Aim of the task
Find the line containing "We ran WC on" in the records below. Copy exactly that line and each one after it, ending at the line containing "We ran TM on", and nothing more.

Stored records:

Computed values

SrGaB2O6 (R-3) (+0.5% biaxial strain in the (0001) plane) was studied in PET-OMat-S (machine-learned potential), where its strain energy per atom equals 0.410 meV atom⁻¹ and its average in-plane normal stress (+ tensile, − compressive) equals 1.110 GPa.
Within r²SCAN0, YTiBr2Cl4 (P1, No. 1) is found to have a calculated band gap of 3.97 eV.
Within HSE, In2Si2S3O3 (P1, No. 1) (uniaxial strain ε = -2% along [001]) is found to have a calculated minimum direct band gap of 2.842 eV, a strain energy per atom of 2.065 meV atom⁻¹ and a uniaxial stress (+ tensile, − compressive) of -1.969 GPa.
V10InGa (C2/m) was studied in r²SCAN, where its average bond length from In to its 14 closest atoms equals 2.848 angstrom and its average bond length from Ga to its 14 closest atoms equals 2.829 angstrom.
DFT results

La/Ta co-substituted Pca2₁ ZrO2 (La on 6.25% of cation sites, Ta on 6.25% of cation sites), (001) film at +2% biaxial strain, one quasi-random Zr28La2Ta2O64 cell, single domain, axis 1 the long one and 3 along the polarization as counted from fluorite by DFT (r2SCAN) (remark: not checked against measurements) => elastic stiffness C44 69 GPa, elastic stiffness C55 33 GPa, elastic stiffness C66 75 GPa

When AgCdSeF (space group P4/nmm) (at the lattice parameters of AgPbSeF) is calculated with PBEsol, the density of states within about 0.2 eV of the Fermi level is 0.158 states/eV per atom.

We ran r2SCAN+SOC on the hafnium rhodium copper silicide HfRh$_4$Cu$_2$Si (space group P4/mmm) and found that its density of states within about 0.2 eV of the Fermi level is 0.525 states/eV per atom.

We ran WC on the Mn-Ta-Nb compound MnTaNb (space group P3m1) (at the lattice parameters of TiTaNb) and found that its density of states within about 0.2 eV of the Fermi level is 0.852 states/eV per atom and its mean Fermi velocity is 4.088 10⁵ m/s.

We ran r²SCAN on NbRuCoAl (space group Pmmm) and found that its density of states within about 0.2 eV of the Fermi level is 0.400 states/eV per atom, its mean Fermi velocity is 4.269 10⁵ m/s, its spin polarisation near the Fermi level is 82.76 %, its shear modulus (Hill average) is 104.8 GPa, its Young's modulus (Hill average) is 269.5 GPa and its largest spin moment on one atom is 1.273 μB.

We ran HSE12 on PtPd2Zn6 (space group C2/m) and found that its density of states within about 0.2 eV of the Fermi level is 0.195 states/eV per atom.

We ran MVS on the Mg-Pd-In compound Mg$_3$Pd$_4$In$_2$ (space group P$\bar{3}$m1) and found that its density of states within about 0.2 eV of the Fermi level is 0.337 states/eV per atom.

When the Ce-Co-Zn compound Ce$_3$Co$_2$Zn$_2$ (space group C2/m) is calculated with r²SCAN, the density of states within about 0.2 eV of the Fermi level is 1.506 states/eV per atom.

We ran TM on the Sc-Ta-Cd compound Sc$_4$TaCd$_5$ (space group P4/mmm) (remark: doubtful: the cell isn't fully relaxed) and found that its density of states within about 0.2 eV of the Fermi level is 0.881 states/eV per atom.

When the palladium gold phosphide PdAuP$_2$ (space group P$\bar{3}$m1) (P = 2 GPa) is calculated with PBEsol, the density of states within about 0.2 eV of the Fermi level is 0.442 states/eV per atom, the mean Fermi velocity is 6.107 10⁵ m/s, the elastic constant C11 is 173.2 GPa, the elastic constant C12 is 144.6 GPa, the elastic constant C13 is 115.2 GPa and the elastic constant C33 is 279.5 GPa.

We ran PBEsol on FeRh2Al (space group P4/mmm) and found that its density of states within about 0.2 eV of the Fermi level is 0.659 states/eV per atom, its mean Fermi velocity is 2.985 10⁵ m/s, its spin polarisation near the Fermi level is -73.63 %, its shear modulus (Hill average) is 95.67 GPa, its Young's modulus (Hill average) is 250.4 GPa and its elastic constant C11 is 291.8 GPa.

We ran HSE06 on the aluminum bismuth telluride Al$_3$BiTe$_2$ (space group I4/mmm) (at the lattice parameters of In$_3$BiTe$_2$) and found that its density of states within about 0.2 eV of the Fermi level is 0.348 states/eV per atom.

We ran LDA (VWN) on the cesium hafnium antimonide CsHfSb (space group P4/nmm) and found that its density of states within about 0.2 eV of the Fermi level is 1.071 states/eV per atom.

First-principles data

Compound & Symmetry & observed & Method & Cell volume per atom [Å³/atom] \\
\hline
InS & Pnnm & volume 23.29 Å³/atom (diffraction) & PET-OMAD-S (machine-learned potential) & 23.1 \\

Written solution
We ran WC on the Mn-Ta-Nb compound MnTaNb (space group P3m1) (at the lattice parameters of TiTaNb) and found that its density of states within about 0.2 eV of the Fermi level is 0.852 states/eV per atom and its mean Fermi velocity is 4.088 10⁵ m/s.

We ran r²SCAN on NbRuCoAl (space group Pmmm) and found that its density of states within about 0.2 eV of the Fermi level is 0.400 states/eV per atom, its mean Fermi velocity is 4.269 10⁵ m/s, its spin polarisation near the Fermi level is 82.76 %, its shear modulus (Hill average) is 104.8 GPa, its Young's modulus (Hill average) is 269.5 GPa and its largest spin moment on one atom is 1.273 μB.

We ran HSE12 on PtPd2Zn6 (space group C2/m) and found that its density of states within about 0.2 eV of the Fermi level is 0.195 states/eV per atom.

We ran MVS on the Mg-Pd-In compound Mg$_3$Pd$_4$In$_2$ (space group P$\bar{3}$m1) and found that its density of states within about 0.2 eV of the Fermi level is 0.337 states/eV per atom.

When the Ce-Co-Zn compound Ce$_3$Co$_2$Zn$_2$ (space group C2/m) is calculated with r²SCAN, the density of states within about 0.2 eV of the Fermi level is 1.506 states/eV per atom.

We ran TM on the Sc-Ta-Cd compound Sc$_4$TaCd$_5$ (space group P4/mmm) (remark: doubtful: the cell isn't fully relaxed) and found that its density of states within about 0.2 eV of the Fermi level is 0.881 states/eV per atom.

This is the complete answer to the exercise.